The first executive officer was James E. West, a young man from Washington who had risen above a tragic boyhood and physical disability to become a successful lawyer. He dedicated himself to helping all children to have a better life and led the BSA for 32 years as the Chief Scout Executive.

Scouting has grown in the United States from 2,000 Boy Scouts and leaders in 1910 to millions strong today. From a program for Boy Scouts only, it has spread into a program including Tiger Cubs, Cub Scouts, Webelos Scouts, Boy Scouts, Varsity Scouts, and Venturers.

The Beginning of Cub Scouting

Back in England, younger boys were eager to become Boy Scouts. In 1914, Baden-Powell began implementing a program for younger boys that was based on Rudyard Kipling’s “Jungle Book.” The Wolf Cub program began in 1916, and since that time, Wolf Cubbing has spread to other European countries with very little change.

In America, hundreds of Cub Scout-age boys and their families were clamoring for a program of their own. As early as 1920, Scout executives at the first national training conference discussed the needs of younger boys. The BSA, however, felt it wise to postpone any action until there was more objective evidence.

In 1925, Dr. Huber W. Hurt, a research psychologist and veteran Scouter, was authorized to study existing organizations for younger boys, such as Boy Rangers, Boy Pioneers, American Eagles, and Boys’ Clubs. He found that only one boy in 50 participated regularly in any type of organized leisure-time program. He also found that younger boys responded better to leadership and program efforts than older boys.
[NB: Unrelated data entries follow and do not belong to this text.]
Simulation summary

We ran r2SCAN with HSE06 band edges on P replacing O (P$_\text{O}$) in alpha-quartz silicon dioxide (space group #154) (remark: an unsure finite-size correction; the host's gap may be too narrow; this method missed its lab check) and found that its transition level ε(3+/2+) measured from the VBM is 0.96 eV and its transition level ε(3+/2+) measured down from the CBM is 6.83 eV.

When free-standing 1T-PtS$_2$ monolayer with F at the S site is calculated with r2SCAN+rVV10 (remark: such values missed their lab check), the transition level ε(+/0) measured from the VBM is 0.88 eV, the transition level ε(+/0) measured down from the CBM is 1.18 eV, the vacuum-referenced (+1/0) charge transition level is -5.80 eV, the transition level ε(0/−) measured from the VBM is 1.98 eV, the transition level ε(0/−) measured down from the CBM is 0.08 eV and the vacuum-referenced (0/-1) charge transition level is -4.70 eV.

We ran r2SCAN+rVV10 + spin-orbit coupling on an adatom of H on free-standing monolayer WSe2 (2H) under 2% biaxial tension (remark: the same atoms are lower as another defect; such values missed their lab check) and found that its transition level ε(+/0) measured from the VBM is 0.57 eV, its transition level ε(+/0) measured down from the CBM is 0.60 eV, its vacuum-referenced (+1/0) charge transition level is -4.60 eV, its transition level ε(0/−) measured from the VBM is 1.29 eV, its transition level ε(0/−) measured down from the CBM is -0.13 eV and its vacuum-referenced (0/-1) charge transition level is -3.87 eV.

We ran G0W0@r2SCAN + r2SCAN relaxation energies on interstitial Ti (Ti$_\text{i}$) in orthorhombic ordered Hf$_{0.5}$Zr$_{0.5}$O$_2$ (space group #65) (remark: a lower state may be missing; less sure for a partly filled d or f shell; an unsure finite-size correction; the host's gap may be too narrow; not converged with the cell's size; not checked against measurements) and found that its transition level ε(4+/3+) measured from the VBM is 2.98 eV.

DFT results

According to LDA, SnTi2O6 (space group C2) (remark: doubtful: it includes the strain energy of another functional's geometry) has a formation energy of -2.68 eV/atom. At the r²SCAN level, NiCo$_3$Si$_8$ (space group Cmmm) (remark: doubtful: it includes the strain energy of another functional's geometry) shows a formation energy of -0.43 eV/atom. According to PBE, SnCoAu$_2$ (space group P$\bar{6}$m2) (remark: not the ground state) has a formation energy of 0.27 eV/atom. At the r²SCAN+rVV10 level, TiFe$_2$LaO$_6$ (space group P3m1) (remark: doubtful: it includes the strain energy of another functional's geometry) shows a formation energy of -2.38 eV/atom. At the SevenNet-l3i5 (machine-learned potential) level, HfAl$_2$SrO$_6$ (space group R32) shows a formation energy of -3.00 eV/atom. According to PBEsol, ordered Sn$_{0.5}$Si$_{0.25}$Ge$_{0.25}$O$_2$ (space group Pmmm) has a formation energy of -1.88 eV/atom. At the PBEsol level, AgLiSe (space group F$\bar{4}$3m) shows a formation energy of -0.65 eV/atom. According to PBE, Ge$_6$SSe$_2$Te$_3$ (space group C2) has a formation energy of -0.14 eV/atom.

DFT results

| Formula | Theory | Remark | Result |
|---|---|---|---|
| gas-phase reaction Ta(NtBu)(NEt2)3 + SiH4 → Ta(NtBu)H(NEt2)2 + SiH3(NEt2) | ωB97M-V | not checked against measurements | activation enthalpy at 298 K (one step, from separated reactants) 54.8 kJ/mol; Gibbs energy of activation at 298 K and 1 bar (one step, from separated reactants) 109 kJ/mol; Gibbs energy of activation at 500 K and 1 bar (one step, from separated reactants) 145 kJ/mol; Gibbs energy of activation at 700 K and 1 bar (one step, from separated reactants) 180 kJ/mol; activation entropy at 298 K and 1 bar (one step, from separated reactants) -181 J/(mol K) |
| homogeneous gas-phase protolytic reaction between RhCl(PF3)2 and HCOOH producing Rh(HCOO)(PF3)2 and HCl | r²SCAN-D4//ωB97X-D3(BJ) | the same calculation in ωB97M-V missed its lab check on activation energies; the saddle lies below the separated products | activation enthalpy at 298 K (from separated reactants, singlet path) -44.2 kJ/mol |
First-principles data

Calculations on Ba4Zn (I4/m) with PET-OMAD-S (machine-learned potential) yield a formation energy of -0.04 eV/atom. With SCAN, we obtain for NbVIr2O8 (Immm) (remark: doubtful: it includes the strain energy of another functional's geometry) a formation energy of -1.89 eV/atom. With SevenNet-0 (machine-learned potential), we obtain for Th2NAsO (P3m1) a formation energy of -2.31 eV/atom. With HSE06, we obtain for ZnSb2 (Immm) a formation energy of 0.13 eV/atom.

PBEsol ΔSCF on r²SCAN+rVV10 geometries gives a surface Co atom (bonded to 9 Co, and to S of the adsorbate; 0.1 Å above the adsorbate-free surface's top heavy atom; one of 2 alike) beside reacted BuSH (split into C4H9S (on Co) and H (on Co)) on clean (0001) surface of cobalt (coverage 1.19 per nm²) (remark: its lab check passed, but had no case like this; its calibration, in a metal, may not carry over; other products may be lower; about the mean of a spin-split line) a core-level Co 2p3/2 binding energy (from the Fermi level, calibrated to one measured line) of 778.17 eV.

Calculated properties

Within rVV10, Ta incorporated on the W sublattice (Ta(W)) (site 1 of 4) in ordered WS0.25Te1.75 (No. 1) (substitution level 1/8) (remark: doubtful: it relaxed to a cell whose proportions differ from the given one's by over 8%) is found to have a substitution energy E_sub of -0.88 eV.
Mg incorporated on the In sublattice (Mg(In)) in In2Zr9Sc (No. 123) (substitution level 1/8) was studied in PET-OMat-S (machine-learned potential), where its substitution energy E_sub equals 1.02 eV.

Computed values

When PtPd3Si4 [#146] is calculated with r2SCAN, the density of states N(E) averaged over approximately E_F ± 0.2 eV is 0.320 states/eV per atom. When alpha-beryllium bromide (-3.6% axial strain in the [001] direction) is calculated with LDA, the V/N is 23.6 Å³/atom. Experiment gives unstrained BeBr2 (Ibam) a volume of 26.77 Å³/atom (diffraction). When zinc-blende InAs [F-43m] (-4.5% biaxial strain in the (001) plane) is calculated with PBEsol, the calculated band gap E_g is 0.00 eV. In the lab, unstrained InAs (cubic, F-43m) shows a band gap of 0.36 eV (300 K). When GeC (germanium carbide) [#194] is calculated with GFN1-xTB (tight binding) (remark: doubtful: it relaxed to a cell whose proportions differ from the given one's by over 8%), the m_h* (harmonic average over directions) is 0.748 m0.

Simulation summary

Within RPBE//rev-vdW-DF2, CNH adsorbed on Si-terminated MnP-type RhSi(011) (axes b < a < c) (remark: the same calculation in rev-vdW-DF2 missed its lab check) is found to have a formation energy w.r.t. CH4(g) + NH3(g) + H2(g) of 2.83 eV.

oxygen interstitial (O_i) in a-In-Ga-Zn-O with In:Ga:Zn = 1:4:1 (at a site where it rests at charge 0 as a peroxide ion, with O bonded to Zn at 1.96 Å, Ga at 2.08 Å, and O bonded to Ga at 1.88 Å, Zn at 2.08 Å, Fermi level at the conduction band minimum, against ½O2) was studied in HISS (remark: a learned potential made the glass; not checked against measurements, and a related check on crystals missed; a single hole may be bound too weakly; one site in one model), where its energy of formation for charge state -1 equals -0.19 eV.

Within rev-vdW-DF2, the CH3C(C)CH3/Ru(10-11) adsorption system (remark: this method missed its lab check) is found to have a reaction energy of formation from gaseous CH4 and gaseous H2 of 2.06 eV.

Within RPBE//rev-vdW-DF2, O* on Rh(211) with 7.5 pre-adsorbed O* per nm² (surface cell area 1.07 nm²) (remark: the same calculation in rev-vdW-DF2 missed its lab check on clean surfaces) is found to have a reaction energy of formation from gaseous H2O and gaseous H2 of 1.46 eV and a change in adsorption energy relative to the clean surface (positive = weaker binding) of 1.09 eV.

the CN/Ni(111) adsorption system was studied in rev-vdW-DF2 (remark: this method missed its lab check), where its formation energy w.r.t. CH4(g) + NH3(g) + H2(g) equals 2.12 eV.

Cl-doped amorphous In-Ga-O (one Cl_O, In:Ga = 1:1) (at an O site with original bond lengths of 1.88 and 1.90 Å (Ga–O) and 2.18 Å (In–O), E_F at the CBM, relative to ½Cl2 and ½O2) was studied in DD-PBE0 (remark: a learned potential made the glass; not checked against measurements; one site in one model; may include the glass's own relaxation), where its energy of formation for charge state +1 equals 2.80 eV and its energy of formation for charge state -1 equals 3.61 eV.

Within r2SCAN+rVV10//rev-vdW-DF2, the CH2/Ir(211) adsorption system (remark: the same calculation in rev-vdW-DF2 missed its lab check) is found to have a reaction energy of formation from gaseous CH4 and gaseous H2 of 0.05 eV.

Cl occupying the oxygen site in amorphous 2:1:2 In-Ga-Zn oxide (on O site, pre-defect bond distances 2.01 Å to Zn and 2.08/2.19/2.24 Å to In, E_C − E_F = 0, w.r.t. ½Cl2 and ½O2) was studied in DFT-HSE06 (remark: a learned potential made the glass; not checked against measurements; one site in one model; the ion has left its site, so it's more like an interstitial near a neutral vacancy), where its energy of formation for charge state -1 equals 3.11 eV.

He worked closely with Ernest Thompson Seton. Both men recommended that the BSA adopt a program for younger boys, with older Boy Scouts as leaders, to tie into home, church, school, and Boy Scouting.

The National Executive Board authorized the Chief Scout Executive to thoroughly investigate the matter. An advisory committee worked with the BSA to develop a plan and produce the necessary literature. Advice was obtained from leading psychologists, sociologists, teachers, school superintendents, professors of education, college executives, and recreation and welfare directors.

By 1929, the new Cubbing program (it wasn’t called “Cub Scouting” until several years later) was taking shape and was introduced as a demonstration project in a limited number of communities. Its structure was similar to today’s Cub Scouting, except that dens were led by Boy Scout den chiefs. The plan included a neighborhood mothers’ committee to encourage Cubs and Den chiefs.

In 1930, Cub Scouting was formally launched, with 5,102 boys registered at the end of that first year. By 1933 the time had come to promote Cub Scouting throughout the country as a part of Scouting. All experimental restrictions were removed, and the first national director of Cub Scouting was appointed.

Den mother registration was optional for the first few years. By June 1938, 1,100 den mothers had registered and soon became an important part of Cub Scouting.

The first dens met weekly at a member’s home, where boys played games and enjoyed crafts and ceremonies. The pack met weekly or semimonthly for games, den competitions, awards, stunts, and other activities. Cubs advanced from Bobcat (for all new members) to Wolf (age 9), Bear (age 10), and Lion (age 11) and joined a Boy Scout troop at age 12.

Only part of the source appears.